#### Your instructions
Lines to restate from the data below: from the one containing "Pb2NbSnO6 (space group" to the one containing "Ni2Ge3O8 in C2/m", both included. Give them again exactly, and only them.

#### Given data
____________________

{"compound": "SiC2N4", "space_group": "Pn-3m", "system": "under an applied pressure of 4 GPa", "method": "LDA", "mean electronic relative permittivity": 2.626, "long-wavelength refractive index (mean over directions)": 1.621, "birefringence (extraordinary less ordinary index)": 0.000}
{"compound": "ZnTe", "method": "PBEsol+U", "remark": "doubtful", "mean electronic relative permittivity": 8.846, "long-wavelength refractive index (mean over directions)": 2.974, "measured": "electronic permittivity 7.28 (300 K), refractive index 2.7 (zincblende, 300 K)"}
{"compound": "SrAcAlO4", "space_group": "I4mm", "method": "AM05", "mean electronic relative permittivity": 4.178, "long-wavelength refractive index (mean over directions)": 2.044, "birefringence (extraordinary less ordinary index)": 0.000}
{"compound": "AlInWO6", "space_group": "P312", "method": "PBEsol", "mean electronic relative permittivity": 5.852, "long-wavelength refractive index (mean over directions)": 2.419, "birefringence (extraordinary less ordinary index)": 0.187}
{"compound": "Ca2OsO6", "space_group": "P-3", "method": "PBEsol", "remark": "doubtful: two programs disagree under PBEsol", "mean electronic relative permittivity": 8.425, "long-wavelength refractive index (mean over directions)": 2.903}
{"compound": "CN", "space_group": "Pnnm", "method": "PBEsol", "mean electronic relative permittivity": 5.290, "long-wavelength refractive index (mean over directions)": 2.300, "measured": "CN (Pbca): refractive index 1.462 (film, at 670 nm, 100 K, two-laser interferometry)"}
{"compound": "Fr2LuAgI6", "space_group": "Fm-3m", "method": "r²SCAN", "mean electronic relative permittivity": 4.010, "long-wavelength refractive index (mean over directions)": 2.002, "birefringence (extraordinary less ordinary index)": 0.000}
{"compound": "InGaAl2Sb3As", "space_group": "Cm", "method": "r²SCAN", "remark": "doubtful", "mean electronic relative permittivity": 11.91, "long-wavelength refractive index (mean over directions)": 3.452}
Computed values

LiCl (space group I4/mmm, No. 139); rev-vdW-DF2 (remark: doubtful); ⟨d_NN⟩: 2.474 Å; length of lattice vector c: 13.12 Å; average Li-site bond length (2 nearest neighbors): 2.483 Å
Ca₃Ag₃P₂As (space group P6̄, No. 174); PET-OMat-S (machine-learned potential); frequency of the lowest Γ-point optical mode (negative values denote imaginary frequencies): 67.13 cm⁻¹
ordered Ge₁.₅Si₁.₅N₄ (space group R3, No. 146), -1.6% equibiaxial strain in (101̄0); PBEsol; length of lattice vector c: 5.666 Å; mass density: 4.804 g/cc; ⟨d_NN⟩: 1.756 Å; d_min(Si–first shell): 1.722 Å; longest Si bond length in the first coordination shell: 1.785 Å; (101̄0) out-of-plane strain: 1.166 %
ordered ScIn₀.₅Ga₀.₅O₃ (space group R3, No. 146), uniaxial [11̄00] strain of +3%; AM05; theoretical direct band gap: 3.247 eV
Cr4GaSe8 (space group F-43m); SevenNet-l3i5 (machine-learned potential); heat of formation: -0.58 eV per atom
MoIr₉ (space group P6̄m2, No. 187); GFN1-xTB (tight binding); arithmetic mean of the Voigt and Reuss shear moduli: 53.78 GPa; isotropic Young's modulus in the Voigt–Reuss–Hill (VRH) scheme: 147.3 GPa; stiffness matrix element C11: 333.1 GPa; stiffness matrix element C12: 90.03 GPa; stiffness matrix element C13: 148.6 GPa; stiffness matrix element C33: 254.4 GPa
Pb2NbSnO6 (space group P4/mmm); PBE; mass density: 8.486 g/cc; ⟨d_NN⟩: 2.206 Å; unit-cell parameter a: 4.131 Å; length of lattice vector c: 8.279 Å; average Nb-site bond length (6 nearest neighbors): 2.037 Å
ZnZrH₆ (space group R3̄m, No. 166); vdW-DF2 (remark: doubtful); electronic density of states near the Fermi level (within about 0.2 eV): 0.043 states/eV per atom
Pb₃Zr₂O₇ (space group I4/mmm, No. 139), pressure: 6 GPa; HSE06; theoretical direct band gap: 3.026 eV
ordered Hf₀.₅Zr₀.₅Ge₀.₅Si₀.₅O₄ (space group I4̄, No. 82), uniaxial [001] strain of -0.8%; revPBE; theoretical direct band gap: 4.401 eV
cubic Cs₃AlF₆ (space group Fm3̄m, No. 225), uniaxial [110] strain of -0.5%; r2SCAN; E_strained − E_unstrained: 0.033 meV/atom; uniaxial stress (tension positive): -0.104 GPa
RuFe₃C₄ (space group R3, No. 146); PET-OMat-S (machine-learned potential); atomic volume: 8.9 Å^3/atom
LaIr3Pb2 (space group P6/mmm); PET-MAD-S 1.6 (machine-learned potential); bulk modulus K: 144 GPa
ordered BaZr₀.₅Ti₀.₅O₃ (space group P4/mmm, No. 123), +1% equibiaxial strain in (100); LDA; electron effective mass m*: 0.67 m_0
WCoAl (space group P3₁12, No. 151); PBE; electronic density of states near the Fermi level (within about 0.2 eV): 0.696 states/eV per atom
ordered Pb₄CdS₂.₅Te₂.₅ (space group Cm, No. 8), uniaxial [100] strain of -1%; HSE06@PBE; theoretical band gap: 1.15 eV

First-principles data

Ni2Ge3O8 in C2/m | r2SCAN+U | formation enthalpy: -1.66 eV atom⁻¹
Calculations on TiGa6AlAs8 (titanium gallium aluminum arsenide) in P1, no. 1 (two solute atoms far from each other) with SevenNet-0+D3(BJ) (machine-learned potential) yield a pair interaction energy E_int (negative values indicate attraction) of -0.175 eV.
With DFT-HSE06, we obtain for InGa3Al2N6 (indium gallium aluminum nitride) in C2, no. 5 a computed largest eigenvalue gap in the neighborhood of the Fermi level of 3.098 eV and a computed energy separation between the highest filled and lowest empty states of 3.098 eV.
Calculations on ordered Mg0.2Cd0.4Zn0.4S(010) surface in Cm, no. 8 (slab thickness = 5.9 Å) with DFT-PBEsol yield a computed electronic band gap of 2.3 eV.
With MS-PBEl, we obtain for neutral interstitial C (C(i)) in Ru-Al compound RuAl12 in Im-3, no. 204 (aluminum-rich, 26 atoms/cell) (remark: doubtful: it includes the strain energy of another functional's geometry) a defect formation energy of 1.7 eV.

DFT results

Task: estimate the DFT-PBE result for the (001) surface of Tc in Fm-3m (15.5 Å film).
Answer: E_vac − E_F 4.54 eV
As measured, Tc (P63/mmc) has a work function of 4.88 eV (polycrystal).

Task: estimate the DFT (LDA) result for the (11-20) surface of AgInSSe in R3m (5.8 Å film).
Answer: E_vac − E_F 4.92 eV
First-principles data

With r2SCAN meta-GGA, we obtain for Au on Si's site next to Ge on Si's site in diamond cubic Si (space group Fd-3m) a binding energy Eb ((Au_Si–Ge_Si)• formed from Au_Si• + Ge_Si×, positive if bound) of -0.01 eV, a binding energy Eb ((Au_Si–Ge_Si)× formed from Au_Si× + Ge_Si×, positive if bound) of -0.04 eV and a binding energy Eb ((Au_Si–Ge_Si)′ formed from Au_Si′ + Ge_Si×, positive if bound) of -0.07 eV.
With r2SCAN+rVV10 with HSE06 band edges, we obtain for the Br_Se defect in tetragonal Al₂BiSe₄ (space group P4/nnc, No. 126) an ε(1+/0) − Ev of 2.16 eV and an Ec − ε(1+/0) of 0.86 eV.
With r2SCAN+rVV10 with HSE06 band edges, we obtain for Cl on O's site in Ge3Sb2O9 (space group P63/m) (site 12i at 0.1 0.43 0.1, in the growth that favours it most) a defect formation enthalpy with the Fermi energy at midgap of 1.60 eV.
With r2SCAN+U, we obtain for the (001) face of triclinic CaCoO₈P₂Sr (space group P1̄, No. 2) (top layer Co, then O) a magnetization integrated within the sphere around each topmost Co atom of 2.53 μ_B.
With r2SCAN meta-GGA, we obtain for the (100) face of perovskite CrO₃Pu (top layer 2 O, then Pu) a surface energy per unit area of 1.49 J m-2.
Calculations on F on S's site in MoSeS (space group P-3m1) (in the growth that favours it most) with r2SCAN+rVV10 with HSE06 band edges yield a defect formation energy at the valence band maximum (q = +1) of 0.91 eV, a defect formation energy at the valence band maximum (q = 0) of 1.43 eV and a defect formation energy at the valence band maximum (q = -1) of 2.74 eV.
Calculations on Al vacancy in Y4Al2O9 (space group P21/c) (site 4e at 0.09 0.68 0.38) with r2SCAN with HSE06 band edges yield a zero-phonon energy for electron capture at a centre of charge -2 of 3.37 eV, a Franck–Condon shift for electron capture at charge -2 of 1.43 eV, a mean energy of the phonons coupled to electron capture by a center of charge -2 of 56 meV, a S (Huang–Rhys, lower bound) for e⁻ capture at q = -2 of 25.7, a classical ΔEb for nonradiative electron capture at charge -2 of 0.66 eV and a photoluminescence peak energy for radiative recombination of a conduction-band electron with the defect in charge state -2 of 1.94 eV.
Calculations on a randomly substituted solid solution of Y₀.₂₆₇Sc₀.₇₃₃Se (space group Fm3̄m, No. 225) with r2SCAN meta-GGA yield a volume per atom of 21.3 Å³/atom.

____________________

#### Solution to this task
Pb2NbSnO6 (space group P4/mmm); PBE; mass density: 8.486 g/cc; ⟨d_NN⟩: 2.206 Å; unit-cell parameter a: 4.131 Å; length of lattice vector c: 8.279 Å; average Nb-site bond length (6 nearest neighbors): 2.037 Å
ZnZrH₆ (space group R3̄m, No. 166); vdW-DF2 (remark: doubtful); electronic density of states near the Fermi level (within about 0.2 eV): 0.043 states/eV per atom
Pb₃Zr₂O₇ (space group I4/mmm, No. 139), pressure: 6 GPa; HSE06; theoretical direct band gap: 3.026 eV
ordered Hf₀.₅Zr₀.₅Ge₀.₅Si₀.₅O₄ (space group I4̄, No. 82), uniaxial [001] strain of -0.8%; revPBE; theoretical direct band gap: 4.401 eV
cubic Cs₃AlF₆ (space group Fm3̄m, No. 225), uniaxial [110] strain of -0.5%; r2SCAN; E_strained − E_unstrained: 0.033 meV/atom; uniaxial stress (tension positive): -0.104 GPa
RuFe₃C₄ (space group R3, No. 146); PET-OMat-S (machine-learned potential); atomic volume: 8.9 Å^3/atom
LaIr3Pb2 (space group P6/mmm); PET-MAD-S 1.6 (machine-learned potential); bulk modulus K: 144 GPa
ordered BaZr₀.₅Ti₀.₅O₃ (space group P4/mmm, No. 123), +1% equibiaxial strain in (100); LDA; electron effective mass m*: 0.67 m_0
WCoAl (space group P3₁12, No. 151); PBE; electronic density of states near the Fermi level (within about 0.2 eV): 0.696 states/eV per atom
ordered Pb₄CdS₂.₅Te₂.₅ (space group Cm, No. 8), uniaxial [100] strain of -1%; HSE06@PBE; theoretical band gap: 1.15 eV

First-principles data

Ni2Ge3O8 in C2/m | r2SCAN+U | formation enthalpy: -1.66 eV atom⁻¹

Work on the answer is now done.